So, that would actually make for 5 manned “space vehicle” types (no finger left over), for four programs.

- George Gassaway
I would probably include the lunar module as well, since it took the astronauts down to the lunar surface, and back up again.

Skylab and ISS... not, but only because the didn't go anywhere except around in circles... Pretty nice circles, but still, you needed to bum a ride to get there.

I for one am ready for us (and we can argue about who "us" is for a long time) to start moving outward again.

My :2:
I agree with adding the LM to the list, but I would still like to have a finger left over for Mike Griffin....:D
I agree with adding the LM to the list, but I would still like to have a finger left over for Mike Griffin....:D
That is what OTOH is for.

On The Other Hand....

Because if you use the thumb and three other fingers, that other finger you want to use would mean nothing if used on the same hand. :rolleyes:

And unfortunately that other finger is also sort of my opinion of Orion (Previously CEV, which previously was OSP) and Ares-I, and also pretty much the basic concept for "Constellation". :mad:

If the idea is go to Mars, then GO TO MARS. Everything else is a waste of time and $, and greatly increases the chances of the whole thing being cancelled part-way thru. See all the other "Shuttle Replacement" Programs. Also the Shuttle ASRM motor facility in Tennessee (better shuttle SRB’s, replacing Thiokol in Utah), that was nearly completed at $2 Billion then never used. Non-NASA, also the Commanche Stealth Helicopter (at least $10 Billion over 20 years!) and the "Super Collider $1 Billion hole in the ground (OK, big, big circular tunnel in the ground).

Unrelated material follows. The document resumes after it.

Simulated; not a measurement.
{"formula": "La2Ir9B6", "space_group": "P6/mmm", "property": "optical response and colour of a metal", "method": {"name": "r²SCAN", "program": "dft", "known_error": "In our tests on 21 metals, its reflectance near 633 nm missed the measured one by 4 percentage points in the median, but by 19 to 28 in copper, TiN and AuAl₂, and in an earlier test by 38 in VN."}, "notes": ["The spectrum is that of independent particles, without local fields or spin–orbit coupling. The free electrons' damping isn't calculated, but taken as 0.1 eV. The transitions between bands are smeared by 0.1 eV, and their lifetimes, which would smooth peaks and dips, are left out.", "A reflectance is a flat surface's at normal incidence, and the colour is that of its mirror reflection in daylight. They and ε are means over polarisations. The film is free-standing and has that mean ε, and the sunlight is AM1.5G. The sphere is far smaller than the wavelength, and a value for a range is a mean over photon energy.", "r²SCAN misplaces the f levels of La, so the transitions from or to them are unreliable.", "The lowest plasmon is taken as the first energy at which ε₁ rises through zero with an ε₂ under 2, or under 5 if that zero is sharp. The strongest peak of energy loss can lie far higher. Over 8 eV ε₁ often grazes zero, so the plasmon can be many eV wide, and another zero could have counted. Its energy hasn't been tested against measurement."], "values": {"unscreened_plasma_energy_of_free_electrons_eV": 3.93, "least_unscreened_plasma_energy_over_polarisations_eV": 3.36, "polarisation_of_plasmon_and_onset": "across c", "lowest_plasmon_eV": 8.11, "interband_onset_eV": null, "reflectance_percent": {"450 nm": 43, "550 nm": 43, "633 nm": 44, "650 nm": 45}, "permittivity_at_633_nm": {"ε1": 6.0, "ε2": 13}, "interband_ε2": {"0.5 eV": 18, "0.75 eV": 14, "1 eV": 16, "1.25 eV": 23, "1.5 eV": 17, "2 eV": 12, "3 eV": 13, "5 eV": 12}, "colour_CIELAB": {"L*": 72, "a*": 1, "b*": 0, "C*": 1}, "sunlight_absorbed_by_an_opaque_piece_percent": 53, "daylight_through_a_10_nm_film_percent": 34, "width_of_hyperbolic_range_eV": 0.0, "absorption_of_a_small_sphere_in_water_um2_per_um3": {"400 to 700 nm": 13, "700 to 1350 nm": 5.8}, "mean_interband_ε2_from_800_to_2500_nm": 18}, "structure": {"cell": {"a": 5.692, "c": 8.584}, "sites": [["La", "2e", 0, 0, 0.2054], ["Ir", "3f", 0.5, 0, 0], ["Ir", "6i", 0.5, 0, 0.3372], ["B", "2d", "1/3", "2/3", 0.5], ["B", "4h", "1/3", "2/3", 0.1672]], "relaxed_in": "r²SCAN", "starting_structure": "a calculated one from the Alexandria database"}, "ground_state": {"method": "r²SCAN", "program": "dft", "energy_above_hull_meV_per_atom": 0, "magnetic_order": "none"}, "notes_on_the_results": {"notes": ["The free electrons' plasma energy is 3.93 eV (4.2 across c and 3.4 along c). The plasmon is given for light polarised across c, where the crystal conducts best. That polarisation's ε₁ first rises through zero at 0.82 eV, but with an ε₂ of 19 that is too damped to count as a plasmon. The lowest zero that is sharp, or has little loss, is the plasmon at 8.11 eV.", "Up to 8 eV, the mean ε₂ of the transitions between bands has local peaks of 23 at 1.3 eV and 16 at 2.7 eV. For light polarised across c, the ε₂ of the transitions between bands is already over 1 at 0.3 eV, the lowest energy that is looked at, so no onset is given. A clear window, in which it stays under 1 just above the plasmon, is looked for only where the plasmon lies under 5 eV.", "At 633 nm, by axis, ε is 1.8 + 16i across c and 14 + 6.8i along c. Depending on the polarisation, it reflects 48% across c and 37% along c, a contrast of 11 points.", "The absorption of a small sphere of it in water has no strong, clear peak between 0.5 and 5 eV, but rises to 36 μm² per μm³ by 5 eV. The sphere's plasmon needs ε₁ near −3.5 and a small ε₂.", "From 6.05 eV to 6.71 eV, ε₁ is negative for one polarisation and positive for another, and that is the widest of several such stretches. But to count as hyperbolic it has to be larger in size than ε₂ in both, and no such range is 0.05 eV wide. Within that stretch it comes nearest at 6.16 eV, where ε is 0.44 + 8.9i across c and −0.76 + 11i along c."]}, "run_times": {"this_property": ["r²SCAN single point with independent-particle optics (17 atoms, 320 k-points, 242 bands, k·p interpolation between the k-points): 2.8 min on 4 vCPUs (AMD EPYC)."]}}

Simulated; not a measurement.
{"material": "amorphous Al₅₃La₄₇ oxide", "nominal_atomic_percent": {"Al": 21.2, "La": 18.8, "O": 60.0}, "how_its_cells_were_made": "The learned potential PET-MAD-S 1.6 cooled 6 melts of about 100 atoms (starting temperature 3400 to 3900 K) at 75 to 85 K/ps, with its pressure corrected to DFT's, to 45% of their starting temperature, and then to 300 K in a few ps. VASP, in r²SCAN+rVV10 without spin, then relaxed each glass's atoms and volume at 0 K. Springs kept the hot anions from pairing. So fast a quench leaves more disorder than a real glass has, and the composition may really crystallise or unmix.", "cell": "Number 1 of 6. One cell's values scatter about the glass's.", "atoms_in_the_cell": {"Al": 21, "La": 19, "O": 60}, "structure": {"method": "A learned potential's quench, last relaxed in r²SCAN+rVV10 by our DFT code.", "cubic_cell_side_angstrom": 11.137, "positions_angstrom": {"Al": [[6.13, 8.54, 9.95], [1.44, 8.19, 6.86], [9.0, 0.09, 0.89], [2.3, 2.27, 3.91], [4.02, 2.66, 2.15], [0.41, 6.21, 9.23], [8.22, 1.37, 6.9], [8.72, 6.85, 9.49], [9.19, 5.51, 1.24], [0.84, 9.58, 4.07], [2.98, 6.49, 11.11], [1.58, 2.59, 9.07], [6.24, 3.3, 3.73], [5.91, 10.74, 7.75], [10.2, 2.7, 0.01], [7.15, 7.84, 7.4], [10.01, 3.38, 8.29], [6.03, 8.22, 4.55], [3.93, 3.75, 10.31], [10.94, 6.84, 3.9], [3.65, 9.79, 5.89]], "La": [[5.84, 5.75, 1.47], [0.82, 4.82, 6.18], [5.85, 0.77, 0.01], [7.71, 8.67, 1.78], [9.63, 1.79, 3.49], [9.76, 9.85, 9.24], [2.8, 10.02, 9.31], [1.18, 4.52, 1.76], [0.81, 0.56, 6.64], [4.08, 6.15, 7.89], [3.97, 9.13, 1.8], [7.17, 4.03, 9.07], [3.6, 5.96, 4.1], [7.84, 5.17, 5.57], [6.24, 0.21, 3.94], [9.14, 9.6, 5.57], [0.39, 8.36, 0.91], [4.29, 2.51, 6.87], [1.58, 0.73, 1.02]], "O": [[10.53, 5.04, 8.43], [2.85, 8.19, 10.85], [5.7, 7.66, 8.51], [7.82, 6.15, 8.09], [5.38, 7.47, 3.08], [1.4, 5.84, 10.66], [0.4, 2.76, 7.74], [8.0, 0.2, 10.63], [9.94, 5.89, 5.04], [5.76, 2.67, 2.11], [4.32, 11.01, 6.98], [3.17, 6.27, 1.7], [2.26, 1.06, 8.63], [5.55, 10.17, 9.43], [0.8, 2.42, 3.0], [7.96, 3.37, 4.01], [3.23, 8.36, 6.86], [7.91, 6.28, 2.17], [9.58, 0.34, 7.46], [10.4, 7.4, 9.85], [2.14, 2.34, 5.62], [6.82, 9.59, 6.85], [8.16, 0.76, 5.25], [9.22, 2.83, 9.73], [3.07, 5.06, 6.13], [0.82, 7.98, 5.23], [4.28, 5.5, 10.41], [3.59, 11.0, 0.2], [5.87, 10.36, 1.83], [0.79, 9.55, 7.75], [10.87, 10.97, 4.56], [0.75, 2.74, 10.63], [1.21, 5.66, 3.9], [9.59, 9.58, 0.76], [1.66, 9.72, 2.44], [5.42, 2.26, 4.87], [0.79, 10.26, 10.61], [5.73, 4.95, 3.8], [3.16, 3.74, 3.26], [4.76, 9.46, 4.6], [10.55, 8.51, 3.35], [10.26, 1.25, 0.99], [5.62, 4.37, 7.4], [2.14, 10.29, 5.18], [8.21, 0.32, 2.43], [8.94, 8.34, 7.48], [8.72, 3.13, 7.08], [7.88, 8.35, 9.99], [3.31, 1.22, 2.87], [6.43, 7.12, 5.85], [5.71, 7.91, 0.4], [3.24, 3.09, 0.64], [9.87, 3.88, 1.26], [1.4, 6.68, 7.84], [8.36, 5.62, 10.77], [2.93, 3.7, 8.87], [5.46, 2.95, 10.15], [10.63, 6.3, 1.96], [6.65, 1.23, 7.73], [7.44, 9.11, 4.05]]}}, "density": {"method": "The volume that VASP's r²SCAN+rVV10 gave after the learned potential's quench.", "known_error": "It was 4% from the measured density (root mean square) in 45 oxide glasses and dense films.", "g_per_cm3": 5.01}, "thermal_conductivity": {"method": "Calculated by the harmonic theory of Allen and Feldman, in r²SCAN+rVV10 without spin, by our plane-wave PAW DFT code. That relaxed the cell's atoms again at its volume, to 0.003 eV/Å, and found its force constants by perturbation theory, at 500 eV and Γ. They were interpolated to 4×4×4 wavevectors, with the long-ranged forces of the Born charges. A mode's diffusivity sums its couplings to the others by the heat flux, and we gave that sum's delta function a Gaussian's standard deviation of 1.1 meV, which is four spacings of the lower half of the modes. The modes have Bose–Einstein statistics, and the structure is frozen at every temperature. Anharmonicity, the long free paths of sound waves, any electrons' heat and a film's interfaces are left out.", "known_error": "It usually reads low, and it failed its check on films. For about 55 bulk oxide glasses at room temperature, it gave a median 0.8 of the measured value, and 0.65 to 1.1 for eight in ten. About a quarter of those were measured as diffusivities, which we multiplied by our own heat capacities. For 19 oxide and nitride films the median was 0.8 too, but that range was 0.5 to 1.6, and it predicted the changes between one laboratory's films no better than assuming none. In–Zn and In–Ga–Zn oxides read 0.45 to 0.75, and no oxide of Hf or Zr could be checked. Other temperatures are nearly unchecked, and the cold values can be much lower still, as Si₃N₄'s was at 100 K.", "at_300_k_w_per_m_k": 0.799, "along_x_y_and_z_at_300_k_w_per_m_k": [0.865, 0.763, 0.77], "by_temperature_w_per_m_k": {"100 K": 0.397, "150 K": 0.555, "200 K": 0.666, "250 K": 0.744, "300 K": 0.799, "400 K": 0.867, "500 K": 0.906, "600 K": 0.929}}, "dielectric_response": {"method": "Perturbation theory in r²SCAN+rVV10 by our DFT code, on a shifted 2×2×2 mesh, with the ions' part from the harmonic modes at Γ. One soft mode can dominate that part in a cell.", "known_error": "These weren't themselves checked against measurements. In 356 oxide cells both constants were a median 2% above those of a method in VASP, whose static constant erred by about 25% against measured oxides. That one was 1.6 to 1.8 times too high for five of nine films with much La or Zr, and only 0.4 to 0.6 of the four highest measured constants, those of Nb₂O₅, SrTa₂O₆, LaLuO₃ and a bismuth borate.", "electronic_dielectric_constant": 3.58, "static_dielectric_constant": 16.1, "mean_born_charges_e": {"Al": 2.66, "La": 4.0, "O": -2.2}}, "run_times": ["r²SCAN+rVV10 relaxation, perturbation theory with a field and Allen–Feldman sums in our DFT code (100 atoms): 574 s on 16 vCPUs (AMD EPYC)."]}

I have said for years that if some Think Tank was given the political task of coming up with a long-range plan for the US Manned Space Program to come to an end, knowing they could not make it happen FAST, then the "Constellation" Plan would seem like just the kind of solution they might come up with. A slow death, nobody realizing it at first. I have had that opinion for years, and sadly year by year I have seen it come more and more true. No, I am not saying it has been an actual conspiracy, by an actual Think Tank. I am saying the concept seemed so poor and uncertain, and execution has been so flawed from the earliest days, that it never sounded realistic to me that it would come to fruition.

edit - Before "Constellation" with its the grand plan for going to Mars ("but we won't really build anything to go to Mars for decades"). There was the "Shuttle Replacement", called Orbital Space Plane, or OSP. I knew something was fouled up when one of the candidates for the "plane" was a capsule (Otherwise they should have called it Orbital Space Vehicle or something like that). Below is a link to an announcement just a little over 6 years ago, on how OSP was originally to be flying by 2010, but NASA was going to "accelerate" the schedule to make it fly by 2008.

It is also interesting that several of the "Space Plane" candidates were planned to be launched onboard of a Delta-IV Heavy. But for Orion, alternative existing vehicles as the Delta-IV were ruled out because is was not "man rated" from the first day it was originally designed. That was the justification for Ares-I. Seemed more politically derived than true rocket science derived, because one of the TOP lessons to have been learned from the shuttle program should have been NOT to use solid boosters for any future manned launch vehicles (For those who are not aware, the Delta-IV Heavy is all liquid)).